Willisville Preservation Foundation celebrates Historic Road Marker

The Willisville Preservation Foundation celebrated the unveiling of a Historic Road Marker honoring the history of Willisville at the intersection of Rt. 50 and Willisville Road. 

WPF worked with the Virginia Department of Historic Resources on the project and the sign was officially approved in March of this year.  Carol Lee, President of WPF, said “The sign looks beautiful, and we are proud to see our historic village publicly recognized.

“This is the latest success story of the community working together to preserve our shared history.”

In December of 2019 Willisville became the first historically African American village in Loudoun County to be listed on the National Register of Historic Places, the result of a two-year partnership between the Willisville community and the Virginia Piedmont Heritage Area Association.

Willisville’s origins predate the Civil War, originally inhabited by enslaved and free African Americans.  In 1868, residents erected the first building for education and worship, with support from Richard H. Dulany of Welbourne, the Freedmen’s Bureau, and members of the community. 

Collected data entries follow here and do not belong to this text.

cobalt disilicide (No. 225), fluorite-type structure, in uniaxial strain normal to (111), lateral lattice held | r2SCAN | E_strain at tensile strain ε = 12%: 130.2 meV per atom | E_strain at tensile strain ε = 15%: 183.3 meV per atom | E_strain at tensile strain ε = 18%: 246.3 meV per atom | E_strain at tensile strain ε = 21%: 318.2 meV per atom | E_strain at tensile strain ε = 24%: 397.2 meV per atom
indium phosphide (No. 216), in tension along [211], other stresses relaxed | r2SCAN | E_strain at tensile strain ε = 15%: 147.4 meV per atom | E_strain at tensile strain ε = 17.5%: 192.7 meV per atom | E_strain at tensile strain ε = 20%: 239.8 meV per atom | E_strain at tensile strain ε = 21.2%: 263.3 meV per atom | E_strain at tensile strain ε = 22.5%: 285.9 meV per atom
Cu (Fm-3m), in uniaxial strain normal to (100), lateral lattice held | r2SCAN (remark: past the first instability in r2SCAN) | E_strain at tensile strain ε = 30%: 384.0 meV per atom | E_strain at tensile strain ε = 33%: 441.2 meV per atom | E_strain at tensile strain ε = 36%: 498.3 meV per atom | E_strain at tensile strain ε = 39%: 555.0 meV per atom | E_strain at tensile strain ε = 42%: 610.9 meV per atom
silicon (No. 227), in biaxial tension in (100), equal strains in the plane, free along its normal | r2SCAN | energy relative to the unstrained crystal at 19.5% in-plane biaxial strain: 559.5 meV per atom | energy relative to the unstrained crystal at 20% in-plane biaxial strain: 577.2 meV per atom
titanium nitride (No. 225), in biaxial tension in (111), equal strains in the plane, free along its normal | r2SCAN (remark: past the first instability in r2SCAN) | energy relative to the unstrained crystal at 20% in-plane biaxial strain: 942.7 meV per atom
lithium niobate (No. 161), LiNbO3-type structure, in uniaxial strain normal to (10-10), lateral lattice held | r2SCAN | E_strain at tensile strain ε = 1.2%: 0.8 meV per atom | E_strain at tensile strain ε = 3%: 5.1 meV per atom | E_strain at tensile strain ε = 6%: 19.2 meV per atom | E_strain at tensile strain ε = 7.5%: 28.6 meV per atom | E_strain at tensile strain ε = 8.2%: 33.2 meV per atom
aluminum nitride (No. 186), ordered alloy with Be substituting for 1 of 8 Al atoms, wurtzite structure, neutral Al7BeN8 cell of symmetry P3m1, in shear on (10-10) along [-12-10], other stresses relaxed | r2SCAN | strain energy at 1.4% shear strain: 0.6 meV per atom | strain energy at 3.5% shear strain: 3.7 meV per atom | strain energy at 7% shear strain: 15.2 meV per atom | strain energy at 10.5% shear strain: 34.4 meV per atom | strain energy at 14% shear strain: 60.7 meV per atom | strain energy at 17.5% shear strain: 93.1 meV per atom
silica (No. 152), α-quartz structure, in tension along [10-1-1], other stresses relaxed | r2SCAN (remark: the indices depend on the axes' setting, which may be turned 180° about c from the usual one) | E_strain at tensile strain ε = 1%: 0.5 meV per atom | E_strain at tensile strain ε = 2.5%: 3.1 meV per atom | E_strain at tensile strain ε = 3.8%: 6.9 meV per atom | E_strain at tensile strain ε = 4.4%: 9.3 meV per atom | E_strain at tensile strain ε = 4.7%: 10.5 meV per atom
TaN (Fm-3m), in tension along [100], other stresses relaxed | r2SCAN (remark: in r2SCAN the structure is unstable, or nearly so, even before it's strained) | E_strain at tensile strain ε = 12.5%: 173.0 meV per atom | E_strain at tensile strain ε = 13.8%: 194.9 meV per atom | E_strain at tensile strain ε = 15%: 216.0 meV per atom
iridium (No. 225), in compression along [111], other stresses relaxed | r2SCAN (remark: past the first instability in r2SCAN) | strain energy at 10% compressive strain: 366.2 meV per atom | strain energy at 12% compressive strain: 538.2 meV per atom | strain energy at 14% compressive strain: 737.6 meV per atom | strain energy at 14.5% compressive strain: 792.5 meV per atom | strain energy at 16% compressive strain: 951.4 meV per atom | strain energy at 18% compressive strain: 1130.5 meV per atom
NiAl (Pm-3m), in tension along [211], other stresses relaxed | r2SCAN | E_strain at tensile strain ε = 15%: 102.9 meV per atom | E_strain at tensile strain ε = 17.5%: 129.2 meV per atom | E_strain at tensile strain ε = 18.1%: 136.0 meV per atom | E_strain at tensile strain ε = 18.8%: 142.8 meV per atom | E_strain at tensile strain ε = 20%: 156.4 meV per atom | E_strain at tensile strain ε = 21.3%: 170.0 meV per atom
tantalum (No. 229), in hydrostatic tension | r2SCAN (remark: past the first instability in r2SCAN) | stored elastic energy at 20% mean normal strain: 2467.2 meV per atom | stored elastic energy at 22% mean normal strain: 2839.0 meV per atom
nickel monosilicide (No. 62), MnP-type structure, axes b < a < c, in compression along [001], other stresses relaxed | r2SCAN | strain energy at 0.8% compressive strain: 0.4 meV per atom | strain energy at 2% compressive strain: 2.5 meV per atom | strain energy at 4% compressive strain: 9.4 meV per atom | strain energy at 6% compressive strain: 20.7 meV per atom | strain energy at 8% compressive strain: 35.4 meV per atom | strain energy at 9% compressive strain: 43.2 meV per atom
Rh (Fm-3m), in tension along [100], other stresses relaxed | r2SCAN (remark: run without spin, though a magnetic state lies lower at the highest stress; past the first instability in r2SCAN) | E_strain at tensile strain ε = 27.5%: 579.3 meV per atom | E_strain at tensile strain ε = 30%: 648.3 meV per atom | E_strain at tensile strain ε = 32.5%: 716.8 meV per atom | E_strain at tensile strain ε = 35%: 784.4 meV per atom | E_strain at tensile strain ε = 37.5%: 850.5 meV per atom
silicon nitride (No. 176), β-Si3N4-type structure, in compression along [2-1-10], other stresses relaxed | r2SCAN (remark: the structure may change to another form before the highest stress) | strain energy at 18.5% compressive strain: 333.9 meV per atom | strain energy at 19% compressive strain: 350.5 meV per atom | strain energy at 20% compressive strain: 384.2 meV per atom | strain energy at 22% compressive strain: 455.4 meV per atom | strain energy at 24% compressive strain: 531.3 meV per atom | strain energy at 25% compressive strain: 571.0 meV per atom
aluminum (No. 225), in shear on (111) along [-1-12], other stresses relaxed | r2SCAN (remark: past the first instability in r2SCAN) | strain energy at 17.5% shear strain: 62.4 meV per atom | strain energy at 21% shear strain: 86.1 meV per atom | strain energy at 22.6% shear strain: 97.3 meV per atom | strain energy at 24.5% shear strain: 110.4 meV per atom | strain energy at 28% shear strain: 134.3 meV per atom
molybdenum (No. 229), in shear on (110) along [1-10], other stresses relaxed | r2SCAN | strain energy at 1.4% shear strain: 1.5 meV per atom | strain energy at 3.5% shear strain: 9.7 meV per atom | strain energy at 7% shear strain: 38.9 meV per atom | strain energy at 10.5% shear strain: 85.7 meV per atom | strain energy at 14% shear strain: 146.3 meV per atom | strain energy at 15.8% shear strain: 179.9 meV per atom
gallium oxide (No. 12), β-gallia-type structure, axes b < c < a, β = 104°, in tension along [001], other stresses relaxed | r2SCAN | E_strain at tensile strain ε = 8.1%: 44.6 meV per atom | E_strain at tensile strain ε = 8.4%: 47.3 meV per atom | E_strain at tensile strain ε = 8.8%: 49.9 meV per atom | E_strain at tensile strain ε = 10%: 57.4 meV per atom
titanium (No. 194), in shear on (0001) along [1-100], other stresses relaxed | r2SCAN (remark: in r2SCAN the structure is unstable, or nearly so, even before it's strained) | strain energy at 1.4% shear strain: 0.6 meV per atom | strain energy at 3.5% shear strain: 3.5 meV per atom | strain energy at 7% shear strain: 13.6 meV per atom | strain energy at 10.5% shear strain: 29.3 meV per atom | strain energy at 14% shear strain: 49.4 meV per atom | strain energy at 17.5% shear strain: 72.5 meV per atom
titanium disilicide (No. 70), C54 structure, axes b < a < c, in compression along [001], other stresses relaxed | r2SCAN (remark: past the first instability in r2SCAN) | strain energy at 16% compressive strain: 625.6 meV per atom | strain energy at 16.6% compressive strain: 676.2 meV per atom | strain energy at 18% compressive strain: 796.8 meV per atom
molybdenum phosphide (No. 187), WC-type structure, in tension along [2-1-10], other stresses relaxed | r2SCAN | E_strain at tensile strain ε = 15%: 206.6 meV per atom | E_strain at tensile strain ε = 17.5%: 258.0 meV per atom | E_strain at tensile strain ε = 20%: 307.8 meV per atom | E_strain at tensile strain ε = 22.5%: 356.4 meV per atom | E_strain at tensile strain ε = 25%: 401.8 meV per atom
gallium arsenide (No. 216), in shear on (111) along [11-2], other stresses relaxed | r2SCAN | strain energy at 1.4% shear strain: 0.5 meV per atom | strain energy at 3.5% shear strain: 3.4 meV per atom | strain energy at 7% shear strain: 12.9 meV per atom | strain energy at 10.5% shear strain: 27.8 meV per atom | strain energy at 14% shear strain: 47.4 meV per atom | strain energy at 17.5% shear strain: 70.9 meV per atom
GaP (F-43m), in tension along [110], other stresses relaxed | r2SCAN | E_strain at tensile strain ε = 30%: 439.7 meV per atom | E_strain at tensile strain ε = 32.5%: 484.6 meV per atom
Pt (Fm-3m), in shear on (110) along [001], other stresses relaxed | r2SCAN (remark: a lower, probably false magnetic state was set aside; past the first instability in r2SCAN) | strain energy at 7% shear strain: 11.6 meV per atom | strain energy at 10.5% shear strain: 24.5 meV per atom | strain energy at 12.2% shear strain: 32.1 meV per atom | strain energy at 13.1% shear strain: 36.1 meV per atom | strain energy at 14% shear strain: 40.1 meV per atom | strain energy at 15.8% shear strain: 48.0 meV per atom
germanium (No. 227), ordered alloy with Ti substituting for 1 of 16 Ge atoms, neutral Ge15Ti cell of symmetry F-43m, in tension along [111], other stresses relaxed | r2SCAN | E_strain at tensile strain ε = 1%: 0.9 meV per atom | E_strain at tensile strain ε = 2.5%: 5.2 meV per atom | E_strain at tensile strain ε = 5%: 20.3 meV per atom | E_strain at tensile strain ε = 7.5%: 44.2 meV per atom | E_strain at tensile strain ε = 10%: 75.5 meV per atom | E_strain at tensile strain ε = 12.5%: 112.7 meV per atom
zirconium diboride (No. 191), AlB2-type structure, in shear on (0001) along [2-1-10], other stresses relaxed | r2SCAN | strain energy at 21% shear strain: 313.3 meV per atom
HfO2 (P21/c), baddeleyite structure, axes a < b < c, β = 100°, in hydrostatic tension | r2SCAN (remark: past the peak, where the crystal may have given way) | stored elastic energy at 3.2% mean normal strain: 64.2 meV per atom
Ni (Fm-3m), in tension along [110], other stresses relaxed | PBEsol | E_strain at tensile strain ε = 10%: 52.8 meV per atom | E_strain at tensile strain ε = 12.5%: 68.4 meV per atom
niobium (No. 229), in shear on (110) along [1-11], other stresses relaxed | r2SCAN (remark: the structure may change to another form before the highest stress) | strain energy at 17.5% shear strain: 55.0 meV per atom | strain energy at 21% shear strain: 82.0 meV per atom | strain energy at 22.8% shear strain: 96.2 meV per atom | strain energy at 24.5% shear strain: 110.0 meV per atom
tungsten disilicide (No. 139), C11b structure, in shear on (001) along [100], other stresses relaxed | r2SCAN (remark: past the first instability in r2SCAN) | strain energy at 24.5% shear strain: 493.7 meV per atom | strain energy at 26.2% shear strain: 554.4 meV per atom | strain energy at 28% shear strain: 611.4 meV per atom
silicon carbide (No. 186), 4H polytype, in shear on (10-10) along [0001], other stresses relaxed | r2SCAN | strain energy at 1.4% shear strain: 1.1 meV per atom | strain energy at 3.5% shear strain: 6.8 meV per atom | strain energy at 7% shear strain: 27.2 meV per atom | strain energy at 10.5% shear strain: 60.8 meV per atom | strain energy at 14% shear strain: 107.1 meV per atom | strain energy at 17.5% shear strain: 165.2 meV per atom
gallium nitride (No. 186), ordered alloy with Sc substituting for 1 of 4 Ga atoms, wurtzite structure, neutral Ga3ScN4 cell of symmetry P3m1, Sc fills whole (0001) planes, in tension along [0001], other stresses relaxed | r2SCAN | E_strain at tensile strain ε = 1%: 1.0 meV per atom | E_strain at tensile strain ε = 2.5%: 6.4 meV per atom | E_strain at tensile strain ε = 5%: 25.6 meV per atom | E_strain at tensile strain ε = 7.5%: 57.1 meV per atom | E_strain at tensile strain ε = 10%: 99.4 meV per atom | E_strain at tensile strain ε = 12.5%: 149.6 meV per atom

The village was later named after resident Henson Willis, the first person to be buried in the Old Willisville Cemetery (1873).  The Willisville Historic District includes the school (built in 1921 after the original building burned), Willisville Store (1922-24), and Willisville Chapel (1924).


WPF advocates for the Willisville community, and the preservation of its heritage and historic character.  They also maintain the village cemeteries and hold events throughout the year to celebrate their history and raise funds for their mission.  Upcoming events include an “Afternoon Tea” at Trinity Church this fall and participation in the Middleburg Christmas Parade.